The random noise is applied in the latent.

The VAE doesn’t add random shit when you convert to pixel space.

Having randomness in pixel space would make no sense at all.

You don’t ever pick a deterministic point in the latent space (unless you fix the seed to the random number generator, and then you're still picking a random point in the latent space, unless you're prepared to argue you somehow know what a specific seed is going to do before you use it... you're just saving the point for later).

Ultimately, it comes down to this:

- You have a function that generates a bunch of random images.

- You pick one.

Did you create the image? No. You didn't.

Did you apply creativity? Should it be copyrightable? Maybe? You picked the one you liked most out of a set. You certainly applied your sense of aesthetics.

The practical question is:

What stops someone generating every possible image and copyrighting it?

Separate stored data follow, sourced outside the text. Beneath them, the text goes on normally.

Simulation summary

Calculations on the (010) surface of In2GaAlN4 (Cm) (8.4 Å thick film) with PBE+D4 yield a theoretical band gap of 0.8 eV.

With GGA-PBE, we obtain for a substitutional Cl impurity at the S site in CdZnSSe (Pmm2) (1 in every 8 substituted) (remark: doubtful) a substitution energy of 0.6 eV.

Calculations on the (11-20) surface of VTiCN (R3m) (4.4 Å thick film) with GGA-PBEsol yield a surface energy of 3.2 J/m2.

With GGA-PBE, we obtain for the (100) surface of PdNiGe (P4/nmm) (5.5 Å thick film) a density of states within about 0.2 eV of the Fermi level of 0.509 states/eV per atom.

Calculations on the (110) surface of AlSb (F-43m) (17.6 Å thick film) with DFT-LDA (remark: doubtful: it includes the strain energy of another functional's geometry) yield a surface energy of 0.7 J/m2.

With GGA-PBE, we obtain for the (110) surface of Pb2SSe (P4mm) (9.2 Å thick film) a surface energy of 0.2 J/m2.

With r²SCAN, we obtain for Pb substituting for Al in Ga3AlP2As2 (P1) (1 in 4) a lattice constant a of 3.976 Å, a lattice constant b of 6.880 Å, a lattice constant c of 6.864 Å, a mean distance from the doped site to its 4 nearest neighbours of 2.704 Å and a change in volume per atom of 2.828 %.

With DFT-LDA, we obtain for the neutral Mg vacancy in B2 MgLu (32-site supercell, μ_Mg at the Mg-rich limit) a formation energy of 1.6 eV.

Calculations on a substitutional Ge impurity at the Si site in Li15Si4 (I-43d) (1 in every 8 substituted) with GGA-PBEsol (remark: doubtful) yield a density of states within about 0.4 eV of the Fermi level of 0.247 states/eV per atom.

With GGA-PBEsol, we obtain for In2GaP3 (P3m1) a lattice constant a of 4.053 Å and a lattice constant c of 9.958 Å.

With GGA-PBE, we obtain for Fe8SnGeSi6 (R3) a volume of 12 Å³/atom.

Calculations on the (001) surface of α-Sr2VO4 (6.3 Å thick film) with AM05 yield a density of states within about 0.2 eV of the Fermi level of 0.393 states/eV per atom, a spin polarisation near the Fermi level of 85.00 % and a largest spin moment on one atom of 0.641 μB.

Calculations on an isolated sheet of C (Fmmm) (number of layers: 2) with HSE yield a work function of 4.3 eV. When C (graphene, P63/mmc) is measured, the work function is 4.34 eV (monolayer, film).

With GLLB-SC, we obtain for an isolated sheet of WMoS4 (Pm) (1 monolayer) a theoretical band gap of 2.4 eV. In experiments on WMoS4 (alloy, P63/mmc), the optical gap is 1.87 eV (1 layer, reflectance contrast at room temperature).

With GGA-PBE, we obtain for BaAg2SnSe4 (I222) a lattice constant a of 7.146 Å, a lattice constant b of 7.712 Å, a lattice constant c of 8.571 Å, a density of 5.538 g/cm³, a mean distance to the nearest neighbour of 2.681 Å and a shortest distance between two atoms of 2.565 Å. When it is measured, a = 7.116, b = 7.499, c = 8.337 Å (on the paper's own axes) and the density is 5.88 g/cm³ (orthorhombic, calculated from X-ray cell).

Calculations on YInAlGaO6 (R3) with GGA-PBEsol yield a theoretical widest gap near the Fermi level of 2.809 eV and a theoretical gap between filled and empty levels of 2.809 eV.

Calculations on the (11-20) surface of CsCrS2 (R-3m) (7.3 Å thick film) with GGA-PBEsol yield a surface energy of 0.4 J/m2.

Calculations on the (010) surface of Sc3AlN4 (C2/m) (6.2 Å thick film) with r2SCAN+D3(BJ) yield an ionization energy of 3.6 eV.

Calculations on the (001) surface of Ni3Al4 (C2/m) (9.1 Å thick film) with DFT-LDA yield a surface energy of 1.8 J/m2.

With GGA-PBE, we obtain for InSn4 (Ccce) a theoretical band gap of 0.0 eV.

With DFT-LDA, we obtain for neutral antisite Ag on the Se sublattice (next to 3 Cr and 1 In) in AgInCr4Se8 (F-43m) (28-atom simulation cell) a density of states within about 0.4 eV of the Fermi level of 0.197 states/eV per atom, a spin polarisation near the Fermi level of 52.85 %, a net spin moment of the cell of 24.12 μB and a largest spin moment on one atom of 3.311 μB.

Calculations on the (010) surface of In4O3Te3 (Cm) (6.3 Å thick film) with GGA-PBEsol yield an ionization energy of 5.5 eV.

Calculations on the (010) surface of In3Ga2P3As2 (Imm2) (4.0 Å film) with r²SCAN (remark: doubtful: it includes the strain energy of another functional's geometry) yield a surface energy of 0.6 J/m2.

Calculations on the (001) surface of AgAsO2 (C2) (6.3 Å thick film) with GGA-PBEsol yield an electron affinity of 2.9 eV.

Calculations on the (010) surface of YSc2In2N5 (Immm) (7.0 Å film) with GGA-PBEsol yield a mean distance to the nearest neighbour of 2.270 Å, a distance between the film's outermost nuclei of 4.673 Å and a shortest distance between two atoms of 2.228 Å.

Calculations on rucklidgeite (PbBi2Te4) (R-3m) with DFT-LDA yield a theoretical band gap of 0.3 eV. Measurements on it find a band gap of 0.23 eV (an indirect gap, at 17 K, by angle-resolved photoemission, on a single crystal).

With TPSS, we obtain for InAl2Ga3N6 (Pm) an energy of mixing from InGa5N6 and InAl5N6 in the Pm structure of -4.019 meV/atom.

With PBE0, we obtain for the (100) surface of Y2ScInN4 (I4/mmm) (4.8 Å thick film) an electron affinity of 2.1 eV.

With r²SCAN, we obtain for the (001) surface of cubic CoGe (4.6 Å thick film) a mean distance to the nearest neighbour of 2.323 Å, a distance between the film's outermost nuclei of 2.999 Å and a shortest distance between two atoms of 2.294 Å.

With SevenNet-l3i5 (machine-learned potential), we obtain for Ge4SSeTe2 (Pmm2) a formation energy of -0.1 eV/atom.

With DFT-LDA, we obtain for an isolated sheet of Sb2Te3 (R-3m) (1 monolayer) a cleavage energy of 0.4 J/m2.

Calculations on a substitutional Se impurity at the N site (next to 2 Hf and 4 Ti) in HfTiN2 (P4/mmm) (1 in every 16 substituted) with SevenNet-0 (machine-learned potential) yield a substitution energy of 3.8 eV.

Sorry! I know you typed that prompt out and got a random seed, but it turns out I've actually copyrighted every image for that prompt for seeds 200000000 - 300000000. It's only a 100 million images. Easy.

Right? Who cares if it's random or not? (I do, pedantically, it is), but practically, the copyright office doesn't care. They care about the practicality of preventing the system being abused.

We can argue about the semantics of where the noise is applied, but it doesn't actually matter.

How do you support people by letting them copyright their 'human scale' generated content, but avoid abuse from trolls who apply 'industrial scale copyrighting' with the same process?

This is YC, so I get to be pedantic ;-)

For stable diffusion, you can actually just set the seed to a fixed number.

After that you can always get the exact same image for the exact same prompt.[1]

In general, there are some interesting philosophical debates to be had about pseudo-random number generators.

[1] YMMV: in some configurations you may still have other sources of noise.